Luxom resigned in late 1964, and after adding new lead guitarist Larry Tanner and installing Parker as lead vocalist, the Demensions rechristened themselves the Embermen to avoid conflict with another similarly named local act. Modifying the moniker to the Embermen Five in early 1965, the band nurtured a devoted local following with its frequent appearances at school dances and related functions, and soon they were touring the state on weekends.

In the spring of 1966 they drove to Minneapolis, entering Kaybank Studios to record a pair of Parker originals, "Fire in My Heart" and "Without Your Love" -- issued on the Studio City label that June, the single was a local smash, topping Minot radio play lists for six weeks running. In August the Embermen Five opened for the Beach Boys, and after cutting an ill-fated session for Chess Records, they returned to Kaybank to record four more Parker originals: the first single from the sessions, the garage punk gem "That's Why I Need You," appeared on Studio City in the fall of 1967, and was quickly followed by the cult classic "Baby I'm Forgettin' You."

By 1968 the various members of the Embermen Five were attending college -- the grind of touring was wreaking havoc with music major Parker's vocal chords, so Tanner's 15-year-old brother was installed as a second vocalist. During the spring the band decamped to Century Recording in Fargo to cut their final single, the R&B-inspired "Do You Have to Be So Cruel" -- however, local radio instead seized upon the B-side, a cover of the Ernest Tubb composition "Tomorrow Never Comes." In mid-1968 the Embermen Five began to splinter -- first Larry Tanner exited to join the band Pierson Lake, and in the fall Parker quit to focus his full attention on college.

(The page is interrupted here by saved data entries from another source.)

At the ML-r²SCAN level, Zr8ZnSi9GeRu2 (P2/m) shows a max. atomic-sphere spin moment ms of 0.29 μB.
At the ML-r2SCAN+U level, MnFeHf2O6 (P1) shows a vibrational free energy F_vib at T = 200 K of 49.0 meV per atom.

compound  space group  method  remark  result
AcHf2N3  Immm  ML-GGA-PBEsol  -  bulk modulus 186 GPa
GaAs0.6875P0.3125/GaAs0.8125P0.1875, strained to In0.25Al0.75P (001)  -  ML-HSE06+SOC  this method failed a lab check  electron barrier from the first layer into the second -0.07 eV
- Rb4BeIn4Sb8 (No. 98): ML-DFT (r2SCAN) maximum e31,f 0.13 C m⁻²
- Ni2FeGeS4 (No. 121): ML-r2SCAN and PBEsol+U maximum e31,f 0.21 C m⁻²
- HfPtSn (F-43m): ML-DFT (r2SCAN) maximum e31,f 0.09 C m⁻²
- Al4SnSb2Te (No. 82): ML-r2SCAN+rVV10 and r2SCAN maximum e31,f 0.15 C m⁻²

Output of a DFT surrogate for possibly hypothetical materials (not first-principles results):

| formula | symmetry | functional | result |
|---|---|---|---|
| K2TiF6 | Fm-3m | ML-r2SCAN with spin–orbit coupling | coefficient α of the linear-in-k spin splitting in the conduction band 0.0000 eV Å |
| BaAl | F-43m | ML-r2SCAN | N(E_F) including spin-orbit coupling 0.413 per eV per atom |
| La3InCu2O8 | P4mm | ML-r2SCAN | hole effective mass in the ab plane 0.46 m_0 |
| Li6Gd2UP6 | P-31m | ML-r2SCAN | energy offset of the next same-spin conduction band 0.00 eV |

Formula  Symmetry  Functional  Refractive index at 589 nm
Li4Ca3Hf2N6  C2/m  ML-r2SCAN shifted to the HSE06 gap  2.51
orthorhombic Ga₃Al₂P₃Te₃  Pmm2, orthorhombic  ML-r2SCAN shifted to the HSE06 gap  3.27
tetragonal Na₂PbCl₄  I-42m, tetragonal  ML-r2SCAN+U+rVV10 shifted to the HSE06 gap  1.88
trigonal Ca₂Al₂Se₅  P-3m1, trigonal  ML-r2SCAN+rVV10 shifted to the HSE06 gap  2.46
orthorhombic V₄Co₄O₁₅  Pnma, orthorhombic  ML-r2SCAN+U shifted to the HSE06 gap  2.75
triclinic Li₄MgCu₃(BO₃)₄  P1, triclinic  ML-r2SCAN+U shifted to the HSE06 gap  1.71
monoclinic Fr₂BaPaS₄  P2/m, monoclinic  ML-r2SCAN+rVV10 shifted to the HSE06 gap  2.18
Ba3SbN  Pm-3m  ML-r2SCAN+rVV10 shifted to the HSE06 gap  3.38
CsWBr6  C2/c  ML-r2SCAN+U+rVV10 shifted to the HSE06 gap  2.46
triclinic C₂₄H₄₂Sb₂Br₂Pd  P-1, triclinic  ML-r2SCAN+rVV10 shifted to the HSE06 gap  1.87
hexagonal Na₂Ga₃SbO₈  P-62m, hexagonal  ML-r2SCAN shifted to the HSE06 gap  1.75
LaLi3Se3  I422  ML-r2SCAN shifted to the HSE06 gap  2.49
monoclinic CsNaAgCl₃  P2₁/m, monoclinic  ML-r2SCAN+rVV10 shifted to the HSE06 gap  1.71
cubic P₂NiRuO₆  Fm-3m, cubic  ML-r2SCAN shifted to the HSE06 gap  2.09
monoclinic GeH₂  Cc, monoclinic  ML-r2SCAN+rVV10 shifted to the HSE06 gap  2.25
tetragonal Li₂MgAl₂S₅  I4₁, tetragonal  ML-r2SCAN shifted to the HSE06 gap  2.14
rhombohedral KTlB₂Cl₈  R-3, rhombohedral  ML-r2SCAN shifted to the HSE06 gap + SOC  1.78
monoclinic Rb₂YBSi₄O₁₂  C2/c, monoclinic  ML-r2SCAN shifted to the HSE06 gap  1.61
rhombohedral Mg₂PBr  R-3m, rhombohedral  ML-r2SCAN+rVV10 shifted to the HSE06 gap  2.47
monoclinic K₃Sn₂As₄  P2₁/c, monoclinic  ML-r2SCAN+rVV10 shifted to the HSE06 gap  3.58
NaNpYO6  P-31c  ML-r2SCAN shifted to the HSE06 gap + SOC  2.14
monoclinic LuV₃O₉  C2/c, monoclinic  ML-r2SCAN shifted to the HSE06 gap  2.01
hexagonal Cs₃Bi₂(ZrO₃)₄F  P6₃/mmc, hexagonal  ML-r2SCAN+U shifted to the HSE06 gap  2.01
BiGaSe3  Ama2  ML-r2SCAN shifted to the HSE06 gap + SOC  3.91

A fitted model's guesses for real and hypothetical materials:

formula	space group	system	functional	remark	result
orthorhombic Al₂TiO₅	Cmcm	Rh_Al	ML-r²SCAN with HSE06 band edges	further charges may be stable	transition level above valence band (0/-1) 3.9 eV
FeB-type ZrGe(001)/double perovskite Ca₃WO₆(001)	-	-	ML-r²SCAN+rVV10	this method failed a lab check	work of separation 1.6 J/m²
orthorhombic ZnO(001) surface	Pbca	-	ML-r2SCAN	-	ionization potential 5.9 eV
tetragonal BaCaAu₂(001) surface	P4/mmm	-	ML-r2SCAN	-	work function 2.1 eV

# Values estimated by a neural network (not first-principles results)

[ML-r2SCAN+rVV10] P21/m HfTe3(001) on Cmc21 Ge2ON2(110) (remark: this method failed a lab check): work of separation per unit area = 0.40 J/m^2
[ML-r2SCAN+rVV10] orthorhombic SrCdGeS4 [Ama2]: estimated Eg = 2.73 eV
[an ML model of a dielectric-dependent hybrid + spin-orbit coupling] NaSb0.75Ta0.25O3/AgTaO3 interface on a (001) CaZrO3 substrate (remark: this method failed a lab check): conduction-band edge of AgTaO3 above that of NaTa0.25Sb0.75O3 = 0.56 eV
[ML-DFT (r2SCAN)] tetragonal Sc2TiInN [P4/mmm], (102) face: workfunction = 3.35 eV
[ML-DFT (r2SCAN)] Sc4V2C3As3 [C2/c]: plasma energy = 2.10 eV
[ML-r2SCAN+rVV10 with HSE06 band edges] cubic PbS(100)/cubic Ge(110) heterojunction, lattice match 2: valence-band edge of PbS above that of Ge = -0.44 eV
[ML-r2SCAN+rVV10] hexagonal TiSe(10-10) grown on orthorhombic InI(001) (remark: this method failed a lab check): work of separation per unit area = 0.53 J/m^2
[ML-r2SCAN+rVV10] tetragonal CaY2Te4 [I4cm]: mh = 0.50 m_e
[ML-r2SCAN+rVV10] bcc Mo(110) grown on cubic PbTe(100) (remark: this method failed a lab check): work of separation per unit area = 2.16 J/m^2
[ML-DFT (r2SCAN)] tetragonal TiRh6Zn5 [P42/m]: G-modulus = 81 GPa
[ML-DFT (r2SCAN)] cubic Ho4Hg3Sb8S6 [F-43m]: r2SCAN plasma frequency = 1.67 eV
[ML-r2SCAN+rVV10 with HSE06 band edges] P-3m1 Sc2C(0001) on Fm-3m LiF(100) (remark: this method failed a lab check): n-type Schottky barrier height = 4.01 eV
Sr2CaLaTe4 (#10); ML-r2SCAN+rVV10; interband ε2 (0.75 eV): 0.63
Estimates, from a fitted model

Columns: ML-estimated band-gap energy [eV]; ML-estimated Debye temperature Θ_D [kelvins]; ML-estimated elastic modulus [GPa]
Cu2Sn0.62Si0.38S3: 1.4 305 77
Tl4Cd0.75Cu0.25Br6: 2.4 115 20.4
RbHI2: 4.9 107 12.4
Ba2BN2Cl: 3.5 198 37.6
Na3GaSe3: 2.8 203 27.4
La1.2Ca2.7MnS7.23O0.08: 1.6 299 73
cubic CsAl0.7W1.3O6 (space group Fd-3m, no. 227): 4.2 310 91
YNb3O6: 1.3 523 223
ordered Rb1.5Li0.5MoO4: 4.6 233 31.3
Mg0.25Mn0.75GeN2: 2.7 553 195
tetragonal Sr3Si2O5F4 (space group I4/mmm, no. 139): 7.3 419 100
SbTeBr: 1.4 148 28.6
YTlS2: 2.1 228 68
Rb0.98Cs0.02CuCl3: 2.3 175 22.8
GdTmO3: 5.8 400 194
NaTa3(TeO6)2: 4.1 334 114
ZrS1.22Se0.78: 1.5 247 61
Hf2Se5: 1.0 199 56
InP0.95Sb0.05: 1.2 295 82
CsInBr4: 3.9 109 13.0
K2Si3Hg6PdSe14: 1.8 156 34.6
beryllium arsenide: 1.3 495 130
Ga2Mg6Se11Sn: 2.2 235 48.4
ordered GeTe1.5Se0.5: 0.62 163 31.4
formula  space group  theory  result
triclinic RaAg8Br4F6  P-1, #2  ML-r2SCAN shifted to the HSE06 gap  birefringence at 589 nm 0.111
orthorhombic Rb2CaAgPbF7  C222, #21  ML-r2SCAN + spin-orbit coupling  valence spin splitting 3.37 meV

Properties predicted by machine learning for materials that may not exist:

monoclinic CaSiO2 (P21) | ML-PBEsol+U | static relative permittivity 13
CuCr2O7·2H2O (P21/c) | ML-r2SCAN+U and HSE06 | static relative permittivity 6.5
monoclinic CaFe2Mn4O12 (C2) | ML-r2SCAN+U and HSE06 | static relative permittivity 13
orthorhombic CaRuBr6 (Pmna) | ML-r2SCAN+U and HSE06 | static relative permittivity 7
triclinic C30H22N2S6 (P-1) | ML-r²SCAN | static relative permittivity 4.4
monoclinic ZnInF5 (C2/c) | ML-r²SCAN | static relative permittivity 8
NiC4N6 (P42/mnm) | ML-r2SCAN and HSE06 | static relative permittivity 3.8
orthorhombic Mg3Li2O8 (C2221) | ML-r2SCAN+U and HSE06 | static relative permittivity 8
ZnCd2S3 (P-6) | ML-HSEsol | static relative permittivity 8
monoclinic Ba2MnO2I2 (C2/m) | ML-HSEsol | static relative permittivity 11
rhombohedral BiScO3 (R3c) | ML-r2SCANh | static relative permittivity 34
monoclinic Cs3Te2S (C2/m) | ML-r2SCAN and r2SCAN+rVV10 | static relative permittivity 7
tetragonal MgAl6SiAs8 (P-421m) | ML-r2SCANh | static relative permittivity 10
orthorhombic PClF4 (Cmcm) | ML-r2SCAN and r2SCAN+rVV10 | static relative permittivity 3.6
Cs2SnIBr3 (I4mm) | ML-r2SCAN+rVV10 | static relative permittivity 19
monoclinic FeTi6PaO16 (C2/m) | ML-r2SCAN+U, with PBEsol+U's ε∞ | static relative permittivity 93
orthorhombic CaSrMgP2 (Cmc21) | ML-r2SCAN and r2SCAN+rVV10 | static relative permittivity 14
K2SnTe3 (P-1) | ML-r2SCAN and r2SCAN+rVV10 | static relative permittivity 9
orthorhombic Ag2SiTe2Se (Cmc21) | ML-r2SCAN and r2SCAN+rVV10 | static relative permittivity 12
tetragonal RuZr2Ni4Sb4 (I-42m) | ML-r²SCAN | static relative permittivity 23
hexagonal B2(HPO3)3 (P63/m) | ML-r²SCAN | static relative permittivity 4.1
BeZn3S4 (Pmn21) | ML-r2SCAN and r2SCAN+rVV10 | static relative permittivity 8
triclinic Ba2NaCrSn2F12 (P-1) | ML-r2SCAN+U and HSE06 | static relative permittivity 12
monoclinic AcRe2O8Br (C2/m) | ML-r²SCAN | static relative permittivity 6.4
orthorhombic LiZn(SO4)F (Pnma) | ML-r²SCAN | static relative permittivity 8
orthorhombic LaFeO3 (Pnma) | ML-r²SCAN | static relative permittivity 33
orthorhombic LiGe2N3 (Cmc21) | ML-r²SCAN | static relative permittivity 9
orthorhombic NaCd2AuS4 (Cmmm) | ML-r²SCAN | static relative permittivity 21
triclinic Cu3ZnW4O16 (P1) | ML-r²SCAN | static relative permittivity 17
DyScIn2O6 (Pm) | ML-r²SCAN | static relative permittivity 21
CsAg3F6 (P1) | ML-r²SCAN | static relative permittivity 11
monoclinic CuRuMoO6 (C2/c) | ML-PBEsol+U | static relative permittivity 28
Neural-network predictions for known or invented materials

When PdHf15O32 [C2] is calculated with ML-GW (G0W0 from r²SCAN), the estimated band gap is 3.77 eV.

ML-r2SCAN gives K₆YTmSc₄S₁₂ in C2/m a static relative permittivity of 13.0.

ML-r²SCAN+U and HSE06 predicts that Sr₄MnSn₃O₁₂ in Im3̄m has a static relative permittivity of 24.7.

A fitted model's guesses for materials that may not exist (not first-principles results):

We ran ML-r2SCAN on BInMgS₄ (space group I-4, No. 82) and found that its energy difference between the first and second conduction bands is 0.65 eV.

When Al₂CuLa₂NdO₉ (space group C2/c, No. 15) is calculated with ML-r2SCAN, the energy difference between the first and second conduction bands is 0.11 eV.

When B₁₃H₉N₃O₂ (space group P4₁22, No. 91) is calculated with ML-r²SCAN+rVV10, the energy difference between the first and second conduction bands is 0.02 eV.

We ran ML-r2SCAN on SrCd2HgS4 (space group Pna21) and found that its energy difference between the first and second conduction bands is 0.70 eV.

When B₄H₁₆NaY (space group Cmcm, No. 63) is calculated with ML-r2SCAN, the energy difference between the first and second conduction bands is 0.00 eV.

We ran ML-r2SCAN on CsRhF4 (space group C2/c) and found that its energy difference between the first and second conduction bands is 0.05 eV.

We ran ML-r2SCAN on Al₂Ba₂O₇Si (space group P2₁, No. 4) and found that its energy difference between the first and second conduction bands is 1.19 eV.

When CoSi2Se4 (space group P1) is calculated with ML-r2SCAN, the energy difference between the first and second conduction bands is 0.31 eV.

When Ba₃P₄Sc₂ (space group Pnnm, No. 58) is calculated with ML-r2SCAN, the energy difference between the first and second conduction bands is 0.03 eV.

When F₆NbSn (space group I4/m, No. 87) is calculated with ML-r²SCAN+rVV10, the energy difference between the first and second conduction bands is 0.13 eV.

We ran ML-r²SCAN+rVV10 on Al₆Cl₃Cu₆Ga₃Te₂₂ (space group Cmmm, No. 65) and found that its energy difference between the first and second conduction bands is 0.04 eV.

When K₄Li₃O₁₂Pa₃Rb₂ (space group Cm, No. 8) is calculated with ML-r2SCAN, the energy difference between the first and second conduction bands is 0.11 eV.

When Cl₈Hg₃KRb (space group Cmm2, No. 35) is calculated with ML-r²SCAN+rVV10, the energy difference between the first and second conduction bands is 0.90 eV.

We ran ML-r2SCAN on NaAu2F7 (space group C2/c) and found that its energy difference between the first and second conduction bands is 0.02 eV.

We ran ML-r²SCAN+rVV10 on C₈H₆FNO₄ (space group P-1, No. 2) and found that its energy difference between the first and second conduction bands is 0.08 eV.

We ran ML-r²SCAN+rVV10 on C₈H₁₅F₆O₂P (space group P2₁/m, No. 11) and found that its energy difference between the first and second conduction bands is 0.08 eV.

When C₇H₆N₂Zn₅ (space group P1, No. 1) is calculated with ML-r²SCAN+rVV10, the energy difference between the first and second conduction bands is 0.52 eV.

When CaIrMg₂S₁₀Sb₃Sn (space group P2₁/c, No. 14) is calculated with ML-r²SCAN+rVV10, the energy difference between the first and second conduction bands is 0.04 eV.

We ran ML-r²SCAN+rVV10 on K₂O₂S₂Te (space group P-1, No. 2) and found that its energy difference between the first and second conduction bands is 0.50 eV.

We ran ML-r²SCAN+rVV10 on B₂Ba₃Rb₆Te₉ (space group C2, No. 5) and found that its energy difference between the first and second conduction bands is 0.13 eV.

When ordered BaTe₀.₅S₀.₅ (space group R-3m, No. 166) is calculated with ML-r²SCAN+rVV10, the energy difference between the first and second conduction bands is 2.26 eV.

We ran ML-r²SCAN+rVV10 on C12H17Cl3O3 (space group Pnma) and found that its energy difference between the first and second conduction bands is 0.00 eV.

We ran ML-r2SCAN on BaCdMgSe₃ (space group Cmcm, No. 63) and found that its energy difference between the first and second conduction bands is 0.42 eV.

When Ba5Ca8TeP4Se6 (space group I-42d) is calculated with ML-r2SCAN, the energy difference between the first and second conduction bands is 0.05 eV.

The following spring, Unwin joined the Marines, and in July 1969, the group officially dissolved. The Tanners later relocated to Oklahoma, where they formed a group called the Contagious Brothers -- Parker later signed on, and when they played Minot in 1978, the classic Embermen Five lineup reunited for their first live appearance in nearly a decade. In 2002 the Break-A-Way label compiled their vintage singles on the album Fire in Their Hearts, bolstering the package with live material recorded at the Minot Air Force Base in early 1968.